The PIIA is a contract that ensures that any work created by an employee or contractor while working for the company is assigned to and owned by the company and not the employee or contractor. Without an express assignment to the company, the company risks not having a clear chain of title to the work created and the opportunity for employees or contractors to claim individual rights in such IP. While in the U.S., copyrights are considered work made for hire and automatically owned by the employer, this is not the case for patents and other IP rights.

Further, even if a company believes that it has a strong claim to IP ownership in the absence of a PIIA, most sophisticated acquirors will require a company to represent and warrant in a sale transaction that all current and former employees and contractors have executed a PIIA. Buyers can have a number of reasons for wanting to purchase a company, but a target’s IP is often a driving force, particularly in the technology space. As with any company, personnel changes constantly. If ex-employees or ex-contractors did not sign PIIAs, it is not unusual for a buyer to require as a condition to closing the acquisition that the company tracks down former service providers and have them sign a PIIA, which may require the payment of additional cash consideration to the former employee or contractor.

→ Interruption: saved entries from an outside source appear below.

B 0 11.723 16.585
As 5.077 -2.932 18.657
As 8.462 -2.932 18.657
As 0 -0.001 18.657
As 3.385 -0.001 18.657
As 6.769 -0.001 18.657
As 1.692 2.93 18.657
As 5.077 2.93 18.657
As 8.461 2.93 18.658
As 0 5.861 18.657
As 3.385 5.861 18.657
As 6.769 5.861 18.657
As 1.693 8.793 18.657
B 3.384 -1.955 19.349
B 6.769 -1.955 19.348
B 1.692 0.976 19.348
B 5.077 0.976 19.348
B 8.461 0.976 19.348
B 0 3.907 19.349
B 3.384 3.907 19.348
B 6.769 3.907 19.349
B 1.692 6.838 19.348
B 5.077 6.838 19.348
B 8.461 6.838 19.348
B 0 9.769 19.348
As 8.462 -4.886 21.419
As 3.385 -1.955 21.419
As 6.769 -1.955 21.419
As 1.693 0.977 21.419
As 5.077 0.977 21.419
As 8.462 0.977 21.419
As 0 3.908 21.419
As 3.385 3.908 21.419
As 6.769 3.908 21.419
As 1.693 6.839 21.419
As 5.077 6.839 21.419
As 0 9.77 21.419
B 6.769 -3.909 22.11
B 1.693 -0.978 22.11
B 5.077 -0.978 22.11
B 8.462 -0.978 22.11
B 0 1.954 22.11
B 3.385 1.954 22.11
B 6.769 1.954 22.11
B 1.692 4.885 22.11
B 5.077 4.885 22.11
B 8.462 4.885 22.11
B 0 7.816 22.11
B 3.385 7.816 22.11
As 6.77 -3.908 24.179
As 1.693 -0.977 24.179
As 5.077 -0.977 24.18
As 8.462 -0.977 24.18
As 0 1.954 24.18
As 3.385 1.954 24.18
As 6.77 1.954 24.18
As 1.693 4.885 24.179
As 5.077 4.885 24.18
As 8.462 4.885 24.18
As 0 7.816 24.179
As 3.385 7.816 24.18
B 5.077 -2.931 24.871
B 8.461 -2.931 24.871
B 0.001 0 24.87
B 3.385 0 24.872
B 6.769 0 24.87
B 1.693 2.931 24.872
B 5.077 2.931 24.872
B 8.462 2.931 24.871
B 0 5.862 24.871
B 3.385 5.862 24.87
B 6.769 5.862 24.871
B 1.692 8.793 24.871
As 5.077 -2.931 26.964
As 8.461 -2.93 26.964
As 0.001 0.001 26.962
As 3.385 0 26.965
As 6.768 0.001 26.962
As 1.692 2.932 26.965
As 5.077 2.932 26.965
As 8.462 2.932 26.964
As 0 5.863 26.964
As 3.385 5.862 26.962
As 6.77 5.863 26.964
As 1.693 8.793 26.964
B 6.77 -3.908 27.66
B 1.692 -0.977 27.659
B 5.078 -0.977 27.659
B 8.46 -0.975 27.657
B 0 1.955 27.659
B 3.385 1.955 27.661
B 6.77 1.955 27.659
B 1.692 4.886 27.659
B 5.078 4.886 27.659
B 8.464 4.887 27.657
B 0 7.817 27.66
B 3.385 7.814 27.657
As 6.769 -3.908 29.729
As 1.693 -0.978 29.727
As 5.077 -0.978 29.727
As 8.458 -0.974 29.724
As -0.001 1.956 29.727
As 3.385 1.955 29.73
As 6.77 1.956 29.727
As 1.691 4.886 29.727
As 5.078 4.886 29.727
As 8.465 4.888 29.724
As 0 7.817 29.729
As 3.385 7.813 29.724
B 8.462 -4.884 30.418
B 6.769 -1.953 30.418
B 10.148 -1.95 30.409
B 1.691 0.977 30.417
B 5.079 0.977 30.417
B 8.461 0.978 30.418
B 3.385 3.911 30.417
B 6.776 3.913 30.409
B 1.692 6.84 30.418
B 5.077 6.84 30.418
B 0.001 9.771 30.418
B 3.385 9.764 30.409
As 8.462 -4.884 32.492
As 6.768 -1.953 32.493
As 10.146 -1.949 32.477
As 1.692 0.977 32.489
As 5.077 0.977 32.489
As 8.461 0.978 32.492
As 3.385 3.91 32.488
As 6.777 3.913 32.477
As 1.692 6.839 32.492
As 5.077 6.839 32.493
As 0.001 9.771 32.493
As 3.384 9.762 32.477
B 5.076 -2.931 33.181
B 8.461 -2.929 33.181
B 0 0.001 33.182
B 3.385 -0.02 33.162
B 6.769 0.001 33.182
B 10.153 0.001 33.181
B 1.675 2.942 33.162
B 5.095 2.942 33.162
B 8.462 2.933 33.181
B 3.385 5.863 33.182
B 6.771 5.863 33.181
B 1.693 8.793 33.181

A periodic cell with the fault and a point defect at one site (143 As, 144 B and 1 Sn atoms, charge -1), relaxed in r2SCAN:
288
Lattice="10.1538 -5.8623 0 0 11.7246 0 0 0 33.2042" pbc="T T T"
As 5.077 -2.931 2.052
As 8.462 -2.931 2.052
As 0 0 2.053
As 3.385 0 2.053
As 6.769 0 2.053
As 1.692 2.931 2.053
As 5.077 2.931 2.053
As 8.461 2.931 2.052
As 0 5.862 2.052
As 3.385 5.862 2.053
As 6.769 5.862 2.052
As 1.692 8.793 2.052
B 6.769 -3.908 2.742
B 1.693 -0.977 2.744
B 5.077 -0.977 2.744
B 8.462 -0.977 2.743
B 0 1.954 2.744
B 3.385 1.954 2.744
B 6.769 1.954 2.744
B 1.692 4.885 2.744
B 5.077 4.885 2.744
B 8.462 4.885 2.743
B 0 7.816 2.742
B 3.385 7.816 2.743
As 6.769 -3.908 4.812
As 1.692 -0.978 4.815
As 5.077 -0.978 4.815
As 8.462 -0.977 4.814
As 0 1.954 4.815
As 3.385 1.954 4.816
As 6.77 1.954 4.815
As 1.692 4.885 4.815
As 5.077 4.885 4.815
As 8.462 4.885 4.814
As 0 7.816 4.812
As 3.385 7.816 4.814
B 8.46 -4.885 5.503
B 3.385 -1.955 5.505
B 6.77 -1.956 5.503
B 1.692 0.977 5.506
B 5.077 0.977 5.506
B 8.463 0.977 5.503
B 0 3.908 5.505
B 3.385 3.908 5.506
B 6.77 3.908 5.505
B 1.692 6.84 5.503
B 5.078 6.84 5.503
B 0 9.769 5.503
As 3.385 -1.955 7.576
As 6.771 -1.956 7.573
As 1.691 0.976 7.576
As 5.078 0.976 7.576
As 8.464 0.976 7.573
As 0 3.908 7.576
As 3.385 3.909 7.576
As 6.77 3.908 7.576
As 10.153 3.906 7.573
As 1.692 6.841 7.573
As 5.078 6.841 7.573
As 8.459 6.839 7.573
B 5.078 -2.931 8.267
B 8.462 -2.933 8.267
B 3.385 -0.002 8.266
B 6.775 -0.004 8.259
B 1.691 2.932 8.266
B 5.079 2.932 8.266
B 8.462 2.93 8.267
B 0.002 5.862 8.267
B 3.385 5.869 8.259
B 6.769 5.862 8.267
B 10.148 5.859 8.259
B 1.692 8.794 8.267
As 6.778 -0.005 10.348
As 3.385 5.871 10.348
As 10.146 5.857 10.348
As 5.078 -2.931 10.363
As 8.462 -2.933 10.363
As 3.385 -0.001 10.359
As 1.692 2.931 10.359
As 5.078 2.931 10.359
As 8.462 2.929 10.363
As 0.002 5.862 10.363
As 6.768 5.862 10.363
As 1.692 8.794 10.363
B 1.675 0.967 11.038
B 5.094 0.967 11.038
B 3.385 3.928 11.038
B 3.385 -1.955 11.057
B 6.771 -1.954 11.056
B 8.462 0.975 11.056
B 0 3.908 11.057
B 6.769 3.908 11.057
B 10.153 3.908 11.056
B 1.694 6.84 11.056
B 5.076 6.84 11.056
B 8.461 6.838 11.056
As 8.465 -4.884 13.129
As 3.385 -1.955 13.13
As 6.766 -1.952 13.129
As 1.693 0.977 13.098
As 5.077 0.977 13.098
As 8.459 0.978 13.129
As 0 3.908 13.13
As 3.385 3.908 13.099
As 6.77 3.908 13.13
As 1.693 6.835 13.129
As 5.077 6.835 13.129
As 0.004 9.772 13.129
B 3.385 1.953 13.683
B 6.77 -3.909 13.817
B 1.696 -0.974 13.82
B 5.074 -0.974 13.82
B 8.46 -0.976 13.818
B 0.005 1.955 13.82
B 6.765 1.955 13.82
B 1.694 4.88 13.82
B 5.076 4.88 13.82
B 8.464 4.886 13.818
B 0 7.816 13.817
B 3.385 7.814 13.818
As 6.77 -3.909 15.894
As 10.131 -3.893 15.902
As 5.075 -1.006 15.902
As 8.456 -0.974 15.894
Sn 3.385 1.954 15.892
As 6.793 1.97 15.902
As 1.667 4.897 15.902
As 5.103 4.897 15.902
As 8.469 4.888 15.894
As 0.001 7.816 15.894
As 3.385 7.808 15.894
As 1.695 10.719 15.902
B 8.439 -2.929 16.577
B 3.385 -0.125 16.626
B 0.007 0.003 16.579
B 6.763 0.003 16.579
B 10.141 0.018 16.577
B 8.485 2.933 16.577
B 1.584 2.993 16.626
B 5.185 2.993 16.626
B 3.385 5.854 16.579
B 6.783 5.88 16.577
B 1.683 8.772 16.577
B 5.087 8.772 16.577
As 8.459 -2.929 18.657
As 0.002 0 18.654
As 3.385 -0.03 18.666
As 6.768 0.001 18.654
As 10.151 0 18.657
As 1.668 2.945 18.665
As 5.103 2.945 18.666
As 8.465 2.934 18.657
As 3.385 5.86 18.654
As 6.774 5.863 18.657
As 1.694 8.789 18.657
As 5.076 8.789 18.657
B 8.463 -4.884 19.347
B 6.767 -1.955 19.347
B 1.694 0.978 19.341
B 5.076 0.978 19.341
B 8.461 0.979 19.347
B 3.385 3.906 19.341
B 1.691 6.837 19.347
B 5.079 6.837 19.347
B 0.003 9.77 19.347
B 10.144 -1.949 19.372
B 6.78 3.914 19.372
B 3.385 9.758 19.372
As 8.464 -4.885 21.42
As 6.768 -1.954 21.42
As 10.145 -1.949 21.433
As 1.693 0.977 21.415
As 5.077 0.977 21.415
As 8.46 0.978 21.42
As 3.385 3.908 21.415
As 6.779 3.913 21.433
As 1.693 6.837 21.42
As 5.078 6.837 21.42
As 0.002 9.771 21.421
As 3.385 9.759 21.433
B 6.77 -3.909 22.112
B 1.694 -0.978 22.113
B 5.076 -0.978 22.113
B 8.456 -0.974 22.12
B 0.001 1.955 22.113
B 3.385 1.954 22.108
B 6.769 1.955 22.113
B 1.692 4.884 22.113
B 5.078 4.884 22.113
B 8.468 4.888 22.121
B 0 7.816 22.112
B 3.385 7.809 22.121
As 6.77 -3.909 24.182
As 1.693 -0.977 24.183
As 5.077 -0.977 24.183
As 8.458 -0.975 24.187
As 0.001 1.954 24.183
As 3.385 1.954 24.18
As 6.769 1.954 24.183
As 1.693 4.885 24.183
As 5.077 4.885 24.183
As 8.466 4.887 24.187
As 0 7.816 24.182
As 3.385 7.812 24.187
B 5.077 -2.932 24.876
B 8.461 -2.931 24.876
B 0.002 0.001 24.88
B 3.385 0 24.875
B 6.767 0.001 24.88
B 1.693 2.931 24.875
B 5.077 2.931 24.875
B 8.462 2.931 24.876
B 0 5.862 24.876
B 3.385 5.86 24.88
B 6.77 5.862 24.876
B 1.693 8.793 24.876
As 5.077 -2.931 26.969
As 8.461 -2.931 26.969
As 0.001 0 26.971
As 3.384 0 26.968
As 6.768 0 26.97
As 1.692 2.931 26.968
As 5.077 2.931 26.968
As 8.461 2.931 26.969
As 0 5.862 26.969
As 3.384 5.861 26.97
As 6.769 5.862 26.969
As 1.692 8.793 26.969
B 6.769 -3.908 27.666
B 1.693 -0.977 27.666
B 5.077 -0.977 27.666
B 8.461 -0.977 27.666
B 0 1.954 27.666
B 3.385 1.954 27.665
B 6.769 1.954 27.666
B 1.692 4.885 27.666
B 5.077 4.885 27.666
B 8.462 4.885 27.666
B 0 7.816 27.666
B 3.385 7.816 27.666
As 6.769 -3.908 29.733
As 1.692 -0.977 29.733
As 5.076 -0.977 29.733
As 8.461 -0.977 29.733
As 0 1.954 29.733
As 3.384 1.954 29.733
As 6.769 1.954 29.733
As 1.692 4.885 29.733
As 5.077 4.885 29.733
As 8.461 4.885 29.733
As 0 7.816 29.733
As 3.384 7.816 29.733
B 8.461 -4.885 30.424
B 3.385 -1.954 30.424
B 6.769 -1.954 30.424
B 1.692 0.977 30.424
B 5.077 0.977 30.424
B 8.461 0.977 30.424
B 0 3.908 30.424
B 3.384 3.908 30.424
B 6.769 3.908 30.424
B 1.692 6.839 30.424
B 5.077 6.839 30.424
B 0 9.771 30.424
As 8.461 -4.886 32.495
As 3.384 -1.954 32.495
As 6.769 -1.954 32.495
As 1.692 0.977 32.495
As 5.077 0.977 32.495
As 8.461 0.977 32.495
As 0 3.908 32.495
As 3.384 3.908 32.495
As 6.769 3.908 32.495
As 1.692 6.839 32.495
As 5.077 6.839 32.495
As 0 9.77 32.495
B 5.077 -2.931 33.185
B 8.462 -2.931 33.186
B 0 0 33.186
B 3.385 0 33.186
B 6.769 0 33.186
B 1.692 2.931 33.186
B 5.077 2.931 33.186
B 8.461 2.931 33.185
B 0 5.862 33.185
B 3.385 5.862 33.186
B 6.769 5.862 33.186
B 1.692 8.794 33.185

A periodic cell with the fault and a point defect at one site (143 As, 144 B and 1 Sn atoms, charge -1), relaxed in r2SCAN:
288
Lattice="10.1538 -5.8623 0 0 11.7246 0 0 0 33.2042" pbc="T T T"
As 5.084 -2.934 2.056
As 8.463 -2.902 2.065
Sn 0 0 2.053
As 3.408 -0.015 2.064
As 6.769 0.001 2.055
As 5.07 2.928 2.055
As 8.436 2.919 2.064
As 1.691 2.96 2.064
As 6.746 5.847 2.064
As 0 5.87 2.056
As 3.385 5.863 2.055
As 1.718 8.781 2.064
B 6.776 -3.911 2.741
B 5.1 -0.978 2.739
B 8.453 -0.955 2.738
B 6.755 1.936 2.739
B 3.378 1.951 2.741
B 1.702 4.907 2.739
B 5.054 4.883 2.739
B 0 7.824 2.741
B 3.399 7.799 2.739
B 1.8 -1.039 2.787
B 0 2.079 2.786
B 8.354 4.823 2.787
As 6.771 -3.909 4.815
As 1.717 -0.991 4.827
As 5.08 -0.98 4.818
As 8.463 -0.973 4.818
As 0 1.983 4.827
As 3.383 1.953 4.815
As 6.766 1.953 4.818
As 1.691 4.889 4.818
As 5.075 4.883 4.818
As 8.437 4.871 4.827
As 0 7.819 4.815
As 3.388 7.816 4.818
B 8.463 -4.886 5.502
B 3.395 -1.96 5.532
B 6.772 -1.953 5.508
B 1.691 0.977 5.502
B 5.076 0.976 5.508
B 8.461 0.979 5.508
B 0 3.921 5.532
B 3.383 3.909 5.508
B 6.759 3.902 5.532
B 1.694 6.841 5.508
B 5.078 6.838 5.508
B 0 9.773 5.502
As 8.462 -4.885 7.575
As 3.394 -1.96 7.592
As 6.771 -1.955 7.58
As 1.692 0.977 7.575
Relaxed structures: Fm-3m CaS(100) on R-3m RbTmS2(10-11)

8 cells of CaS(100) on 4 of RbTmS2(10-11), with [01-1] along [01-1-1]; the film is strained by −1.2% and −4.1% in the plane and +1.1% along its normal. The learned potential PET-MAD placed the film on the substrate, for up to three pairs of terminations. DFT then relaxed up to 6 Å on each side of the interface, with the rest of the substrate held and the rest of the film rigid, and the same atoms of each slab alone.

The interface (56 Ca, 24 Rb, 104 S and 24 Tm atoms), relaxed in r2SCAN+rVV10:
208
Lattice="-1.9909 7.6913 0 -13.936 -7.6913 0 0 0 53.76" pbc="T T F"
Rb -11.97 -2.89 6.617
Rb -5.998 4.801 6.617
S -13.907 -0.579 7.61
S -5.944 -0.579 7.61
S -9.983 -0.641 7.654
S -2.019 -0.641 7.654
Tm -13.948 -6.984 8.727
Tm -7.975 0.707 8.727
Tm -11.935 0.763 8.766
Tm -3.972 0.763 8.766
S -11.961 -5.131 9.44
S -5.989 2.56 9.44
S -9.938 2.5 9.503
S -1.975 2.5 9.503
Rb -13.982 -2.689 10.174
Rb -9.908 -2.708 10.201
Rb -6.018 -2.689 10.174
Rb -3.935 4.984 10.201
S -11.956 -0.201 11.225
S -7.952 -0.197 11.216
S -3.992 -0.201 11.225
S -1.979 7.494 11.216
Tm -11.947 -6.158 12.064
Tm -9.951 1.514 12.073
Tm -5.974 1.534 12.064
Tm -1.988 1.514 12.073
S -13.936 -4.556 13.03
S -9.954 -4.556 13.03
S -7.963 3.135 13.03
S -3.982 3.135 13.03
Rb -11.945 -2.061 13.815
Rb -7.963 -2.061 13.815
Rb -3.982 -2.061 13.815
Rb -1.991 5.63 13.815
S -13.936 0.433 14.601
S -9.954 0.433 14.601
S -5.973 0.433 14.601
S -1.991 0.433 14.601
Tm -13.936 -5.649 15.52
Tm -11.945 2.042 15.52
Tm -7.963 2.042 15.52
Tm -3.982 2.042 15.52
S -11.945 -4.041 16.44
S -7.963 -4.041 16.44
S -5.973 3.65 16.44
S -1.991 3.651 16.44
Rb -13.936 -1.546 17.225
Rb -9.954 -1.546 17.225
Rb -5.973 -1.546 17.225
Rb -3.982 6.145 17.225
S -13.936 -6.743 18.01
S -11.945 0.949 18.01
S -7.963 0.949 18.01
S -3.982 0.949 18.01
Tm -11.945 -5.134 18.93
Tm -9.954 2.557 18.93
Tm -5.973 2.557 18.93
Tm -1.991 2.557 18.93
S -13.936 -3.526 19.849
S -9.954 -3.526 19.849
S -7.963 4.166 19.849
S -3.982 4.166 19.849
Rb -11.945 -1.031 20.634
Rb -7.963 -1.031 20.634
Rb -3.982 -1.031 20.634
Rb -1.991 6.661 20.634
S -11.945 -6.227 21.42
S -9.954 1.464 21.42
S -5.973 1.464 21.42
S -1.991 1.464 21.42
Tm -13.927 -4.64 22.328
Tm -9.948 -4.639 22.337
Tm -7.971 3.068 22.348
Tm -3.99 3.069 22.308
S -11.938 -2.976 23.249
S -7.971 -2.984 23.242
S -1.98 4.727 23.181
S -5.984 4.751 23.195
Rb -1.941 -0.472 24.109
Rb -14.001 -0.503 24.215
Rb -9.839 -0.479 24.246
Rb -6.057 -0.42 24.161
S -13.965 -5.697 24.813
S -11.908 1.985 24.838
S -4.004 2.067 24.809
S -7.953 2.088 24.907
Tm -11.953 -4.067 25.626
Tm -5.986 3.817 25.627
Tm -1.99 3.754 25.589
Tm -7.936 -3.924 25.701
S -5.973 -2.458 26.685
S -3.959 5.091 26.668
S -13.919 -2.786 26.813
S -10.008 -2.707 26.758
Rb -3.735 -0.006 27.12
Rb -11.988 -0.212 27.222
S -11.445 -5.58 29.62
Ca -6.359 -2.187 29.637
Ca -13.812 -4.018 29.673
Ca -10.075 -3.099 29.665
S -1.304 1.19 29.683
S -9.717 3.09 29.739
S -8.729 -0.681 29.865
S -4.969 0.244 29.92
S -5.982 4.044 29.894
S -12.427 -1.62 30.004
Ca -2.567 -1.303 30.02
Ca -14.852 -0.261 29.963
Ca -7.353 1.671 29.983
Ca -3.612 2.687 30.042
S -2.222 5.033 30.025
Ca -11.042 0.761 30.192
Ca -11.465 -5.499 32.716
S -13.807 -4.102 32.707
S -10.081 -3.137 32.703
S -6.346 -2.165 32.712
Ca -8.7 -0.753 32.726
Ca -1.247 1.216 32.72
Ca -9.705 3.166 32.726
Ca -12.443 -1.705 32.769
S -2.608 -1.199 32.783
S -14.811 -0.213 32.759
Ca -4.993 0.222 32.76
S -11.078 0.744 32.848
S -7.36 1.68 32.771
S -3.616 2.635 32.798
Ca -5.996 4.088 32.751
Ca -2.216 5.041 32.789
S -11.451 -5.527 35.617
Ca -13.815 -4.085 35.617
Ca -10.082 -3.123 35.617
Ca -6.349 -2.162 35.617
S -12.446 -1.681 35.617
Ca -2.616 -1.2 35.617
S -8.713 -0.72 35.617
Ca -14.81 -0.239 35.617
S -4.981 0.242 35.617
Ca -11.078 0.722 35.617
S -1.248 1.203 35.617
Ca -7.345 1.684 35.617
Ca -3.612 2.645 35.617
S -9.709 3.126 35.617
S -5.976 4.087 35.617
S -2.243 5.049 35.617
Ca -11.451 -5.527 38.489
S -13.815 -4.085 38.489
S -10.082 -3.123 38.489
S -6.349 -2.162 38.489
Ca -12.446 -1.681 38.489
S -2.616 -1.2 38.489
Ca -8.713 -0.72 38.489
S -14.81 -0.239 38.489
Ca -4.981 0.242 38.489
S -11.078 0.722 38.489
Ca -1.248 1.203 38.489
S -7.345 1.684 38.489
S -3.612 2.645 38.489
Ca -9.709 3.126 38.489
Ca -5.976 4.087 38.489
Ca -2.243 5.049 38.489
S -11.451 -5.527 41.362
Ca -13.815 -4.085 41.362
Ca -10.082 -3.123 41.362
Ca -6.349 -2.162 41.362
S -12.446 -1.681 41.362
Ca -2.616 -1.2 41.362
S -8.713 -0.72 41.362
Ca -14.81 -0.239 41.362
S -4.981 0.242 41.362
Ca -11.078 0.722 41.362
S -1.248 1.203 41.362
Ca -7.345 1.684 41.362
Ca -3.612 2.645 41.362
S -9.709 3.126 41.362
S -5.976 4.087 41.362
S -2.243 5.049 41.362
Ca -11.446 -5.527 44.241
S -13.811 -4.084 44.21
S -10.078 -3.123 44.21
S -6.346 -2.161 44.21
Ca -12.441 -1.681 44.241
S -2.613 -1.2 44.21
Ca -8.708 -0.72 44.241
S -14.807 -0.239 44.21
Ca -4.976 0.242 44.241
S -11.074 0.723 44.21
Ca -1.243 1.203 44.241
S -7.341 1.684 44.21
S -3.608 2.646 44.21
Ca -9.704 3.126 44.241
Ca -5.971 4.088 44.241
Ca -2.238 5.049 44.241
Ca -13.81 -4.088 47.03
Ca -10.078 -3.126 47.03
Ca -6.345 -2.165 47.03
Ca -2.612 -1.203 47.03
Ca -14.806 -0.242 47.03
Ca -11.073 0.72 47.03
Ca -7.34 1.681 47.03
Ca -3.607 2.642 47.03
S -11.446 -5.529 47.117
S -12.442 -1.683 47.117
S -8.709 -0.722 47.117
S -4.976 0.239 47.117
S -1.243 1.201 47.117
S -9.704 3.124 47.117
S -5.971 4.085 47.117
S -2.239 5.046 47.117

The strained slab of Fm-3m CaS(100) alone (56 Ca and 56 S atoms), relaxed in r2SCAN+rVV10:
112
Lattice="-1.9909 7.6913 0 -13.936 -7.6913 0 0 0 30.72" pbc="T T F"
S -11.447 -5.516 6.733
S -12.443 -1.671 6.733
S -8.71 -0.709 6.733
S -4.977 0.252 6.733
S -1.244 1.213 6.733
S -9.705 3.136 6.734
S -5.972 4.097 6.733
S -2.24 5.059 6.733
Ca -13.812 -4.074 6.829
Ca -10.079 -3.113 6.829
Ca -6.346 -2.152 6.829
Ca -2.613 -1.19 6.829
Ca -14.807 -0.229 6.829
Ca -11.074 0.733 6.83
Ca -7.341 1.694 6.829
Ca -3.608 2.655 6.829
Ca -11.449 -5.516 9.611
S -13.813 -4.073 9.633
S -10.08 -3.112 9.633
S -6.347 -2.151 9.633
Ca -12.444 -1.67 9.611
S -2.614 -1.189 9.633
Ca -8.711 -0.709 9.611
S -14.808 -0.228 9.633
Ca -4.978 0.253 9.611
S -11.075 0.734 9.633
Ca -1.246 1.214 9.611
S -7.342 1.695 9.633
S -3.61 2.657 9.633
Ca -9.707 3.137 9.611
Ca -5.974 4.099 9.611
Ca -2.241 5.06 9.611
S -11.45 -5.514 12.485
Ca -13.814 -4.072 12.485
Ca -10.081 -3.11 12.485
Ca -6.348 -2.149 12.485
S -12.445 -1.668 12.485
Ca -2.615 -1.188 12.485
S -8.712 -0.707 12.485
Ca -14.809 -0.226 12.485
S -4.979 0.255 12.485
Ca -11.076 0.735 12.485
S -1.246 1.216 12.485
Ca -7.343 1.697 12.485
Ca -3.611 2.658 12.485
S -9.707 3.139 12.485
S -5.975 4.1 12.485
S -2.242 5.062 12.485
Ca -11.45 -5.514 15.358
S -13.814 -4.072 15.358
S -10.081 -3.11 15.358
S -6.348 -2.149 15.358
Ca -12.445 -1.668 15.358
S -2.615 -1.188 15.358
Ca -8.712 -0.707 15.358
S -14.809 -0.226 15.358
Ca -4.979 0.255 15.358
S -11.076 0.735 15.358
Ca -1.246 1.216 15.358
S -7.343 1.697 15.358
S -3.611 2.658 15.358
Ca -9.707 3.139 15.358
Ca -5.975 4.1 15.358
Ca -2.242 5.062 15.358
S -11.45 -5.514 18.231
Ca -13.814 -4.072 18.231
Ca -10.081 -3.11 18.231
Ca -6.348 -2.149 18.231
S -12.445 -1.668 18.231
Ca -2.615 -1.188 18.231
S -8.712 -0.707 18.231
Ca -14.809 -0.226 18.231
S -4.979 0.255 18.231
Ca -11.076 0.735 18.231
S -1.246 1.216 18.231
Ca -7.343 1.697 18.231
Ca -3.611 2.658 18.231
S -9.707 3.139 18.231
S -5.975 4.1 18.231
S -2.242 5.062 18.231
Ca -11.444 -5.514 21.109
S -13.81 -4.071 21.078
S -10.077 -3.11 21.078
S -6.344 -2.149 21.078
Ca -12.44 -1.668 21.109
S -2.611 -1.187 21.078
Ca -8.707 -0.707 21.109
S -14.805 -0.226 21.078
Ca -4.974 0.255 21.109
S -11.072 0.736 21.078
Ca -1.241 1.216 21.109
S -7.34 1.697 21.078
S -3.607 2.658 21.078
Ca -9.703 3.139 21.109
Ca -5.97 4.1 21.109
Ca -2.237 5.062 21.109
Ca -13.809 -4.075 23.898
Ca -10.076 -3.113 23.898
Ca -6.343 -2.152 23.898
Ca -2.611 -1.191 23.898
Ca -14.805 -0.229 23.898
Ca -11.072 0.732 23.898
Ca -7.339 1.694 23.898
Ca -3.606 2.655 23.898
S -11.445 -5.516 23.985
S -12.44 -1.671 23.985
S -8.707 -0.709 23.985
S -4.975 0.252 23.985
S -1.242 1.214 23.985
S -9.703 3.136 23.985
S -5.97 4.098 23.985
S -2.237 5.059 23.985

While we have seen buyers waive the PIIA requirement for former administrative or sales employees or contractors who had little to no involvement in the development of the company’s products, the same cannot be said for a key developer or someone else integral to the creation of company IP. In that case, the buyer is unlikely to overlook missing PIIAs, and there’s a substantial risk of a deduction in the purchase price, a special indemnification provision, or even the deal falling through.

The best time to plant a tree was ten years ago, but the second best time is today. If your company does not have PIIAs in place, it’s recommended you consult your attorney to get them in place with prior and current employees and contractors. You’ll be glad you did.